I am doing some web scraping. One of the problems I have run into is that the column headings of the tables I am scraping sometimes differ in their language just enough that I am trying to use fuzzywuzzy to check their 'nearness'

My program starts with a list of labels. These labels are all of the column headings from the tables I have scraped off of the web. It also requires that I assign 'normalized column headings' to at least some - these serve as the basis for the 'learning'

matched_labels_dict{label_1:value_1,label_2:value_2,label_3:value_1, . . .}

The dictionary shows that label_1 and label_3 are synonyms, label_2 is not a synonym of those but could be a synonym of some other label in the dictionary

I also have a list of un_matched_labels

un_matched_labels=[label_324,label_325,label_326, . . .]

The number suffixes are just place holders

I have a function that uses fuzzywuzzy to generate a score comparing each label in the un_matched_labels to the labels in the matched_labels_dict. If the max_score of the matches is greater than some predetermined level (lets say 90) then the label being tested is added to the matched_labels_dict and assigned the same value that the label it matched had. So suppose I was testing label_424 in the un_matched_labels and the maximum match score of 94 occurred when it was compared to label_3, I then update the matched_labels_dict

 matched_labels_dict{label_1:value_1,label_2:value_2,label_3:value_1, label_424:value_1. . .}

Now the machine learning come into play because Suppose label_324 will have a matching score with label_424 of 91

But it has a match score for all the other labels that have value_1 as their value (label_1 and label_3) of something lower than my cutoff value (in this case 90).

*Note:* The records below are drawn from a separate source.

Estimates for ideal, clean interfaces

{"compound": "tetragonal Nb5Ge3 (110) deposited on orthorhombic GdAlO3 (001)", "method": "estimated r²SCAN+rVV10", "remark": "this method failed a lab check: work of separation", "work per unit area to separate the interface into two free surfaces [J m⁻²]": 1.81}
{"compound": "orthorhombic TaVO5 (100) deposited on orthorhombic GeS (100)", "method": "estimated r²SCAN+rVV10", "work per unit area to separate the interface into two free surfaces [J m⁻²]": 0.18}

Surrogate-model predictions

Crystal; Theory; Remark; Interfacial work of separation [J m⁻²]
hexagonal Hf(0001)/cubic LaTe(100); ML-r²SCAN+rVV10; -; 1.8
cubic Nb3Ge(100)/cubic CsH(100); ML-r²SCAN+rVV10; this method failed a lab check: work of separation; 1.1
Ti(0001)/NiSi2(111) stack; ML-r²SCAN+rVV10; this method has passed no lab check, and failed one on pairs that react; 4
Pm-3m Cu3Au(111) on R-3 ZnTiO3(0001); ML-r²SCAN+rVV10; this method failed a lab check: work of separation; 1.1
orthorhombic Sr2Sn(100)/orthorhombic Ca3Ti2O7(110); ML-r²SCAN+rVV10; -; 1.2
P63/mmc ZrNi3(0001) on R-3c LaAlO3(0001); ML-r²SCAN+rVV10; this method failed a lab check: work of separation; 1.6
Co(0001)/LaAlO3(10−14) stack; ML-r²SCAN+rVV10; this method failed a lab check: a work of adhesion's change between two substrates; 1.4
orthorhombic LaRh(001)/cubic ZrRu(110); ML-r²SCAN+rVV10; -; 2.7
hexagonal TaS2(0001)/hexagonal NbN(10-12); ML-r²SCAN+rVV10; -; 2.7
Pm-3m ScPt(111) on I4/mmm K2MgH4(001); ML-r²SCAN+rVV10; this method failed a lab check: work of separation; 0.9
monoclinic MoO2(10-1)/orthorhombic SrSn(010); ML-r²SCAN+rVV10; -; 1.5
tetragonal BaNb4O6(001)/monoclinic As2Se3(010); ML-r²SCAN+rVV10; this method failed a lab check: work of separation; 0.7
tetragonal Sr2Nb5O9(001)/cubic Ag2O(100); ML-r²SCAN+rVV10; this method failed a lab check: work of separation; 2.6
hexagonal La(0001)/cubic Au(100); ML-r²SCAN+rVV10; -; 3.2
monoclinic NbSb2(001)/rhombohedral InF3(10-14); ML-r²SCAN+rVV10; this method failed a lab check: work of separation; 2.1
Pnma Ru4Si3(001) on Fdd2 Au2O3(010); ML-r²SCAN+rVV10; this method failed a lab check: work of separation; 3.7
tetragonal V3S(100)/cubic RhSi(100); ML-r²SCAN+rVV10; -; 3.3
cubic TaIr3(100)/hexagonal Co(10-11); ML-r²SCAN+rVV10; -; 5.2
cubic ThN(111)/hexagonal ZnS(10-10) [4H polytype]; ML-r²SCAN+rVV10; this method failed a lab check: work of separation; 2
CuPd(110) on Ni2B(112) (CuAl2 structure); ML-r²SCAN+rVV10; this method has passed no lab check, and failed one on pairs that react; 3.9
Fm-3m GdSb(100) on P63/m LaBr3(11-20); ML-r²SCAN+rVV10; this method failed a lab check: work of separation; 0.5
cubic CoSi2(110)/cubic Bi2Sn2O7(110); ML-r²SCAN+rVV10; this method failed a lab check: work of separation; 1.7
cubic Ca(100)/cubic CsCl(110); ML-r²SCAN+rVV10; this method failed a lab check: work of separation; 0.4
cubic LaBi(100)/tetragonal CuGaSe2(110); ML-r²SCAN+rVV10; this method failed a lab check: work of separation; 0.7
Estimated by a model fitted to DFT

Q: What does surrogate r2SCAN+rVV10 give for a Fe3Al(110) (Fm-3m)/ScAl3(110) (Pm-3m) junction?
A: The work of separation is 3.4 J m-2.

Task: estimate the surrogate r2SCAN+rVV10 result for a Ba3SnO(100) (Pm-3m)/ZnGeAs2(100) (I-42d) junction (remark: this method failed a lab check: work of separation).
Answer: work of separation 1.7 J m-2

Task: estimate the surrogate r2SCAN+rVV10 result for a NaF(100) (Fm-3m)/TlInSe2(110) (I4/mcm) junction.
Answer: work of separation 0.3 J m-2

Q: What does surrogate r2SCAN+rVV10 give for P63/mmc Co(0001) on P-31m SrSb2O6(11-20) (remark: this method failed a lab check: work of separation)?
A: The work of separation is 2.4 J m-2.

Task: estimate the surrogate r2SCAN+rVV10 result for P-6m2 WC(10-10) on R-3 CrGeTe3(0001) (remark: this method failed a lab check: work of separation).
Answer: work of separation 0.5 J m-2

Task: estimate the surrogate r2SCAN+rVV10 result for a ScB12(100) (Fm-3m)/ZnSnAs2(100) (I-42d) junction (remark: this method failed a lab check: work of separation).
Answer: work of separation 1.3 J m-2

Task: estimate the surrogate r2SCAN+rVV10 result for Fm-3m Al(111) on R-3m RbTmO2(10-14) (remark: this method failed a lab check: work of separation).
Answer: work of separation 1 J m-2

Task: estimate the surrogate r2SCAN+rVV10 result for a TaN(10-11) (P-62m)/Pt(110) (Fm-3m) junction.
Answer: work of separation 4 J m-2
Machine-learning estimates, not calculations

ML-HSE06 run on ordered Hf₀.₅Zr₀.₅O₂ [Pc, no. 7], F_O-Mn_Hf pair, alloy in an ordered configuration (remark: shallow levels aren't counted) finished: (+1/0) charge transition level above the VBM = 1.7 eV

Rough figures, taken from calculations and perturbed at random

Crystal, Space group, Case, Functional, Remark, Result
zinc-blende GaP, -, zinc replacing a gallium atom paired with zinc replacing a gallium atom, approximate HSE06, -, binding energy (positive if they attract) (Fermi level at the valence band's top) -0.03 eV
wurtzite GaN, -, complex of Ca substituting for Ga and a Li interstitial, approximate HSE06, -, binding energy (positive if they attract) (Ca_Ga(0) + Li_i(+1) → Ca_Ga–Li_i(+1)) -0.08 eV
α-quartz SiO2, -, S-on-O substitution as a nearest neighbour of the O monovacancy, approximate HSE06, -, binding energy (positive if they attract) (S_O(0) + v_O(-1) → S_O–v_O(-1)) 0.32 eV
zinc-blende SiGe, -, "vacancy of Si next to a vacancy of Si, an ordered alloy", approximate HSE06, v_Si–v_Si(+1) can rearrange into a lower defect; v_Si–v_Si can rearrange into a lower defect, energy released by the reaction v_Si(0) + v_Si(+1) → v_Si–v_Si(+1) 0.79 eV
HfO2, Pca21, first-neighbour pair formed by a single O interstitial and an extra O atom between lattice sites, approximate HSE06, -, E_B (neutral) 0.1 eV
hexagonal La2O3, P-3m1, nearest-neighbour configuration of a vacant O site and Hf on the La sublattice, approximate HSE06, -, binding energy for Hf_La(+1) + v_O(+2) → Hf_La–v_O(+3) 0.66 eV
"Hf0.5Zr0.5O2 in hafnia's polar orthorhombic form, with Hf and Zr in alternate (001) planes", -, complex of Mg at a Hf site and N replacing an O atom, approximate HSE06, -, Fermi-level-dependent binding energy at the conduction band's bottom -0.74 eV
zinc-blende SiC, -, complex of B replacing a C atom and a H interstitial, approximate HSE06, -, binding energy for E_F pinned at mid-gap 2.11 eV
alpha-Al2O3, R-3c, complex of substitutional C on the Al sublattice and C in place of one Al atom, approximate HSE06, the host may rearrange around C_Al–C_Al(0); C_Al–C_Al(0) may not be converged, binding energy for all-neutral constituents 5.44 eV
zinc-blende InP, -, nearest-neighbour pair of C at a site normally held by P and the Zn_In substitutional defect, approximate HSE06, -, binding energy for all-neutral constituents -0.73 eV
alpha-Ge, -, F interstitial paired with interstitial O, approximate HSE06, -, fixed-charge binding energy (q = -1) 0.66 eV
zinc-blende BAs, -, vacancy of As next to interstitial H, approximate HSE06, v_As–H_i(0) can rearrange into a lower defect; v_As–H_i can rearrange into a lower defect; v_As(0) can rearrange into a lower defect, binding energy for E_F pinned at mid-gap 4.01 eV
monoclinic ZrO2, -, nearest-neighbor pair of Cl on the O site and C substituting for O, approximate HSE06, the host may rearrange around C_O–Cl_O(+7); C_O–Cl_O(+7) may not be converged; C_O(+6) may not be converged; the host may rearrange around Cl_O(+3); a level of C_O–Cl_O may be missing, equilibrium binding energy at the host's own trapped hole's level -1.07 eV
β-Ga2O3, -, complex of In on the Ga site and a Ga vacancy, approximate HSE06, In_Ga–v_Ga(-3) may not be converged; In_Ga–v_Ga can rearrange into a lower defect; v_Ga can rearrange into a lower defect, "energy lowering upon pairing, In_Ga(0) + v_Ga(-3) → In_Ga–v_Ga(-3) -0.25 eV"
zinc-blende CdTe, F-43m, Cl_Te-H_i complex, approximate HSE06, -, pair binding energy at total charge 0 1.15 eV
w-AlN, -, Ca on the Al site paired with a H_i interstitial, approximate HSE06, -, binding energy (positive if they attract) (between neutral defects) 4.68 eV
cubic BN, -, O at a site normally held by N immediately neighbouring O on the N sublattice, approximate HSE06, -, binding energy (positive if they attract) (between neutral defects) 1.66 eV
Estimates for ideal, clean interfaces

crystal, theory, remark, interfacial work of separation [J m-2]
NbN(10-11) [P-6m2]/CuGaS₂(101) [I-42d] stack, ML-predicted r2SCAN+rVV10, this method failed a lab check: work of separation, 2.28
PtSi(011) [Pnma]/Gd₂BiO₂(101) [I4/mmm] stack, ML-predicted r2SCAN+rVV10, -, 1.53
MoC(10-11) [P-6m2]/MgNb₂O₆(100) [Pbcn] stack, ML-predicted r2SCAN+rVV10, this method failed a lab check: work of separation, 1.47
ZrRu(111) [Pm-3m]/YGa₂(0001) [P6/mmm] stack, ML-predicted r2SCAN+rVV10, -, 3.69
C2/m CuAl(11-2) on P63/mmc MoSe2(0001), ML-predicted r2SCAN+rVV10, this method failed a lab check: work of separation, 0.7
PrCd(111) [Pm-3m]/Al₂O₃(0001) [R-3c] stack, ML-predicted r2SCAN+rVV10, this method failed a lab check: work of separation, 2
Nb₃B₂(110) [P4/mbm]/ZrGe(110) [Pnma] stack, ML-predicted r2SCAN+rVV10, -, 3.31
I4/mmm Pt2Si(101) on R-3 CrI3(0001), ML-predicted r2SCAN+rVV10, this method failed a lab check: work of separation, 0.89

Estimated by a model fitted to DFT

Within estimated r²SCAN+rVV10, I4/mmm ZrAl3(101) on P63/mmc WB2(0001) is found to have a work of separation of 4.21 J/m².
BeSe(100) grown on ScNbO4(110) was studied in estimated r²SCAN+rVV10, where its work of separation equals 1.43 J/m².
ZrPtGe(001) grown on Nb4AlC3(0001) was studied in estimated r²SCAN+rVV10, where its work of separation equals 4.07 J/m².
Hf2Si(001) grown on ZrRu(100) was studied in estimated r²SCAN+rVV10, where its work of separation equals 5.83 J/m².
Within estimated r²SCAN+rVV10, Zr5Al3C(10-10) grown on NdS2(010) (remark: this method failed a lab check: work of separation) is found to have a work of separation of 2.09 J/m².
MoP(10-10) grown on PdSi(101) was studied in estimated r²SCAN+rVV10, where its work of separation equals 1.87 J/m².
Fm-3m TiN(100) on P42/mnm FeGa3(001) was studied in estimated r²SCAN+rVV10 (remark: this method failed a lab check: work of separation), where its work of separation equals 1.45 J/m².
Ni3S2(10-11) grown on Ag(110) was studied in estimated r²SCAN+rVV10, where its work of separation equals 1.42 J/m².
CuGaTe2(110) grown on ZnSnAs2(110) was studied in estimated r²SCAN+rVV10, where its work of separation equals 1.24 J/m².
Within estimated r²SCAN+rVV10, PdSb2(110) grown on YH2(111) is found to have a work of separation of 1.63 J/m².
Within estimated r²SCAN+rVV10, CuAl(001) grown on TiNiSn(110) (remark: this method failed a lab check: work of separation) is found to have a work of separation of 2.83 J/m².
Within estimated r²SCAN+rVV10, V3Ge(111) grown on Nb4O5(201) is found to have a work of separation of 3.08 J/m².
Within estimated r²SCAN+rVV10, Sm2O2Te(101) grown on ThO2(111) is found to have a work of separation of 0.95 J/m².
Within estimated r²SCAN+rVV10, CrO2(110) grown on NiAl(110) is found to have a work of separation of 2.23 J/m².
Within estimated r²SCAN+rVV10, Cu(111) grown on Zn2V2O7(110) (remark: this method failed a lab check: work of separation) is found to have a work of separation of 0.89 J/m².
Cu3Sn(021) grown on SrS(100) was studied in estimated r²SCAN+rVV10 (remark: this method failed a lab check: work of separation), where its work of separation equals 0.88 J/m².
Ag(111) grown on V3Si(111) was studied in estimated r²SCAN+rVV10, where its work of separation equals 2.55 J/m².
PtGe(001) grown on NdHg(110) was studied in estimated r²SCAN+rVV10, where its work of separation equals 2.36 J/m².
Within estimated r²SCAN+rVV10, Cmcm TaB(010) on F-43m CdTe(110) (remark: this method failed a lab check: work of separation) is found to have a work of separation of 2.21 J/m².
Be(0001) grown on TaP(101) was studied in estimated r²SCAN+rVV10, where its work of separation equals 2.8 J/m².
TaB2(0001) grown on TmIn3(111) was studied in estimated r²SCAN+rVV10, where its work of separation equals 3.61 J/m².
ZrNi3(0001) grown on AlP(111)B was studied in estimated r²SCAN+rVV10 (remark: this method failed a lab check: work of separation), where its work of separation equals 2.61 J/m².
a Na(110) coating on ZrSiO4(100) (zircon type) was studied in estimated r²SCAN+rVV10 (remark: this method failed a lab check: a work of adhesion's change between two substrates), where its work of separation equals 0.72 J/m².
Within estimated r²SCAN+rVV10, YPt3(100) grown on Zn(0001) is found to have a work of separation of 3.32 J/m².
Surrogate-model predictions

ML-hybrid DFT (HSE06) gives the Mn–Zn complex (Mn_Zn–Znᵢ) in zinc oxide (remark: shallow levels aren't counted) a (2+/1+) level relative to the valence band maximum of 2.15 eV.

ML-hybrid DFT (HSE06) gives the La–vacancy complex (LaHf–VHf) in monoclinic hafnium oxide (remark: shallow levels aren't counted) a (1-/3-) level relative to the valence band maximum of 2.14 eV.

ML-hybrid DFT (HSE06) predicts that the Hf–Mn complex (Hf_Si–Mnᵢ) in β-silicon nitride (space group P6₃/m) has a pairing energy (> 0 is attractive) for Hf_Si[0] + Mnᵢ[3+] ⇌ (Hf_Si–Mnᵢ)[3+] of 0.35 eV.

ML-estimated hybrid DFT (HSE06) predicts that the Sc–Y complex (ScAl–YAl) in aluminum nitride has a pairing energy (> 0 is attractive) for Sc_Al[0] + Y_Al[0] + e⁻ ⇌ (Sc_Al–Y_Al)[1-] of 0.06 eV.

ML-estimated hybrid DFT (HSE06) predicts that W interstitial migration in zinc selenide (charge state 0) has a migration barrier of 1.18 eV.

surrogate hybrid DFT (HSE06) predicts that S migration by the vacancy mechanism in ZrSiO4 (space group I41/amd) (zircon-type, on O's site, paired with a vacancy of O, charge 0) has a migration barrier of 4.14 eV.

surrogate hybrid DFT (HSE06) gives the I–vacancy complex (ISi–VSi) in zinc blende SiGe (alloy with ordered site occupancy) (remark: shallow levels aren't counted) a (1+/0) level relative to the valence band maximum of 0.35 eV.

ML-estimated hybrid DFT (HSE06) predicts that a pair made of a Mo dopant on a W site and vanadium at an interstitial site in tungstenite (tungsten disulfide) (space group P6₃/mmc) (remark: shallow levels aren't counted) has a (1+/0) level relative to the valence band maximum of 1.18 eV.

Machine-learning estimates, not calculations

[ML-estimated DFT-HSE06] monoclinic ZrO2, Cu–C defect pair (Cu_Zr–C_i) (remark: shallow levels aren't counted): transition level ε(−2/−1) measured from the VBM = 3.57 eV
[ML-predicted DFT-HSE06] diamond-cubic Ge, Bi–Te defect pair (BiGe–TeGe) (remark: shallow levels aren't counted): transition level ε(+1/+3) measured from the VBM = 0.24 eV
[ML-DFT-HSE06] wurtzite GaN in P6_3mc, Sb–Be defect pair (Sb_Ga–Be_i) (remark: shallow levels aren't counted): transition level ε(+1/+2) measured from the VBM = 3.06 eV
[ML-DFT-HSE06] 3C-SiC in F-43m, B on Si's site next to interstitial O (remark: shallow levels aren't counted): transition level ε(−1/0) measured from the VBM = 1.14 eV
[ML-estimated DFT-HSE06] ferroelectric orthorhombic HfO2, B–N defect pair (B_Hf–N_i) (remark: shallow levels aren't counted): transition level ε(−1/0) measured from the VBM = 3.09 eV
[ML-predicted DFT-HSE06] α-quartz SiO2 in P3_221, Sb–F defect pair (Sb_Si–F_i) (remark: shallow levels aren't counted): transition level ε(0/+1) measured from the VBM = 0.33 eV
[ML-estimated DFT-HSE06] beta-Ga2O3 in C2/m, Re–Sb defect pair (ReGa–SbGa) (remark: shallow levels aren't counted): transition level ε(+4/+5) measured from the VBM = 0.9 eV
[ML-estimated DFT-HSE06] alpha-Al2O3 in R-3c, Ta on Al's site next to a vacancy of O (remark: shallow levels aren't counted): transition level ε(−1/0) measured from the VBM = 6.58 eV
[surrogate DFT-HSE06] diamond cubic Si in Fd-3m, H–Li defect pair (H_i–Li_i) (remark: shallow levels aren't counted): transition level ε(0/+2) measured from the VBM = 0.09 eV
[ML-estimated DFT-HSE06] monoclinic HfZrO4 in Pc, Sr–Hf defect pair (Sr_Hf–Hf_i), chemically ordered alloy (remark: shallow levels aren't counted): transition level ε(−2/−1) measured from the VBM = 4.84 eV
[ML-DFT-HSE06] h-BN in P6_3/mmc, Ca–P defect pair (CaB–PB) (remark: shallow levels aren't counted): transition level ε(−1/+1) measured from the VBM = 3.85 eV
Estimates for ideal, clean interfaces

- LaOS (201) (Cmce) deposited on SrS (100) (Fm-3m): ML-estimated r²SCAN+rVV10 work of separation 0.69 J/m²
- V3S (110) (I-42m) deposited on K (110) (Im-3m): ML-estimated r²SCAN+rVV10 work of separation 0.79 J/m²
- Tc (10-10) (P63/mmc) deposited on 4H SiC (10-10): ML-estimated r²SCAN+rVV10 (remark: this method failed a lab check: work of separation) work of separation 3.7 J/m²
- In (110) (I4/mmm) deposited on RbSmO2 (10-14) (R-3m): ML-estimated r²SCAN+rVV10 (remark: this method failed a lab check: work of separation) work of separation 0.57 J/m²
- YGa2 (0001) (P6/mmm) deposited on BaO2 (110) (I4/mmm): ML-estimated r²SCAN+rVV10 (remark: this method failed a lab check: work of separation) work of separation 4.64 J/m²
- ZrRh3 (110) (Pm-3m) deposited on KHoS2 (10-14) (R-3m): ML-estimated r²SCAN+rVV10 (remark: this method failed a lab check: work of separation) work of separation 1.86 J/m²
- Im-3m Cr(100) on P-3m1 Ag2F(10-10): ML-estimated r²SCAN+rVV10 work of separation 2.88 J/m²
- TiSi (210) (Pnma) deposited on In (001) (I4/mmm): ML-estimated r²SCAN+rVV10 work of separation 1.49 J/m²
- I41md NbP(001) on C2/m Ni3Sn4(100): ML-estimated r²SCAN+rVV10 work of separation 3.9 J/m²
- I4/mcm Hf2Si(001) on Pm-3m YPt3(100): ML-estimated r²SCAN+rVV10 work of separation 6.14 J/m²
- Nb4AlC3 (0001) (P63/mmc) deposited on Na2S (111) (Fm-3m): ML-estimated r²SCAN+rVV10 (remark: this method failed a lab check: work of separation) work of separation 0.84 J/m²
- CuAl2 (101) (I4/mcm) deposited on HfS3 (001) (P21/m): ML-estimated r²SCAN+rVV10 (remark: this method failed a lab check: work of separation) work of separation 0.77 J/m²
- ZnF2 (101) (P42/mnm) deposited on ZnWO4 (110) (P2/c): ML-estimated r²SCAN+rVV10 work of separation 0.9 J/m²
- P-3m1 SiTe2(0001) on P21/c HfO2(10-1): ML-estimated r²SCAN+rVV10 (remark: this method failed a lab check: work of separation) work of separation 0.45 J/m²
- Fm-3m CoSi2(110) on P-4m2 CdZnTe2(100) [zincblende (110)]: ML-estimated r²SCAN+rVV10 (remark: this method failed a lab check: work of separation) work of separation 1.03 J/m²
- YSi (010) (Cmcm) deposited on ZrTe2 (0001) (P-3m1): ML-estimated r²SCAN+rVV10 work of separation 1.31 J/m²
- Ta2Si (211) (I4/mcm) deposited on B4C (010) (Cm): ML-estimated r²SCAN+rVV10 (remark: this method failed a lab check: work of separation) work of separation 4.76 J/m²
- I4/mcm TiSb2(101) on P4/mmm CuAu(101): ML-estimated r²SCAN+rVV10 work of separation 1.87 J/m²
- NbO (100) (Pm-3m) deposited on MgAl2O4 (100) (Fd-3m): ML-estimated r²SCAN+rVV10 (remark: this method failed a lab check: work of separation) work of separation 2.35 J/m²
- Sc (0001) in contact with TiN (110): ML-estimated r²SCAN+rVV10 (remark: this method has passed no lab check, and failed one on pairs that react) work of separation 4.05 J/m²
- Ru (0001) (P63/mmc) deposited on LaPb3 (100) (Pm-3m): ML-estimated r²SCAN+rVV10 work of separation 2.85 J/m²
- IrO2 (100) (P42/mnm) deposited on CuInTe2 (110) (I-42d): ML-estimated r²SCAN+rVV10 (remark: this method failed a lab check: work of separation) work of separation 1.49 J/m²
- Ni3N (0001) (P6322) deposited on Co2MnSi (111) (Fm-3m): ML-estimated r²SCAN+rVV10 work of separation 4.24 J/m²
- La(111) on B-ended W2B(001) (CuAl2 structure): ML-estimated r²SCAN+rVV10 (remark: this method has passed no lab check, and failed one on pairs that react) work of separation 3.06 J/m²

label_324 will not be matched until label_424 is in the matched_labels_dict.

Since the labels are tested in order label_324 is not added because when it is tested label_424 is not in the matched_labels_dict (the testing is done sequentially).

To handle that I rerun the matching function (called do_machine_learning in the code block below).

Here is the do_machine_learning function all_labels is a list of labels, matched_label_dict is the dictionary that has known label value matches and is in the form above

def do_machine_learning(all_labels,matched_labels_dict):
for test_label in all_labels:
    if test_label not in matched_labels_dict:
        temp_fuzzy_dict={label : fuzz.token_sort_ratio(label.upper(),test_label.upper()) for label in matched_labels_dict.keys()}
        fuzzy_dict={key : temp_fuzzy_dict[key] for key in temp_fuzzy_dict if temp_fuzzy_dict[key] > 91}
        try:
            max_value=max(fuzzy_dict.values())
            for label in fuzzy_dict:
                if fuzzy_dict[label]== max_value:
                    matched_labels_dict[test_label]=matched_labels_dict[label]
                    break
        except ValueError:
                    pass
return matched_labels_dict

I want to rerun the matching function (which will then add label_324 to the dictionary because it's match score with label_424) until the matched_labels_dictionary remains constant in size between two iterations. It would remain constant in size because no more matches were found.

Here is how I am doing this I arbitrarily set the limit of cycles as 100

for number in range(1,100):

    print 'cycle', number, 'number_of_matches', len(matched_labels_dict)
    x=do_machine_learning(all_labels,matched_labels_dict)
    if len(x)==len_matched_labels:
        break
    else:
        len_matched_labels=len(x) 

The do_machine_learning function is where the unmatched labels are compared and scored against the matched labels. Once the unmatched_labels are run through it the first time the matched_labels_dict is returned and the program compares the number of matched labels with the number of matched labels in the previous iteration. If the number has increased then the labels are sent back again to see if new matches can be made. If it completes running through without new matches being made then the the program breaks out of the loop. I was asked to put up my do_machine_learning function but I think it is irrelevant as my problem is how to more pythonically cycle through the loop above

So the question is how do I more cleanly set up this iterative process?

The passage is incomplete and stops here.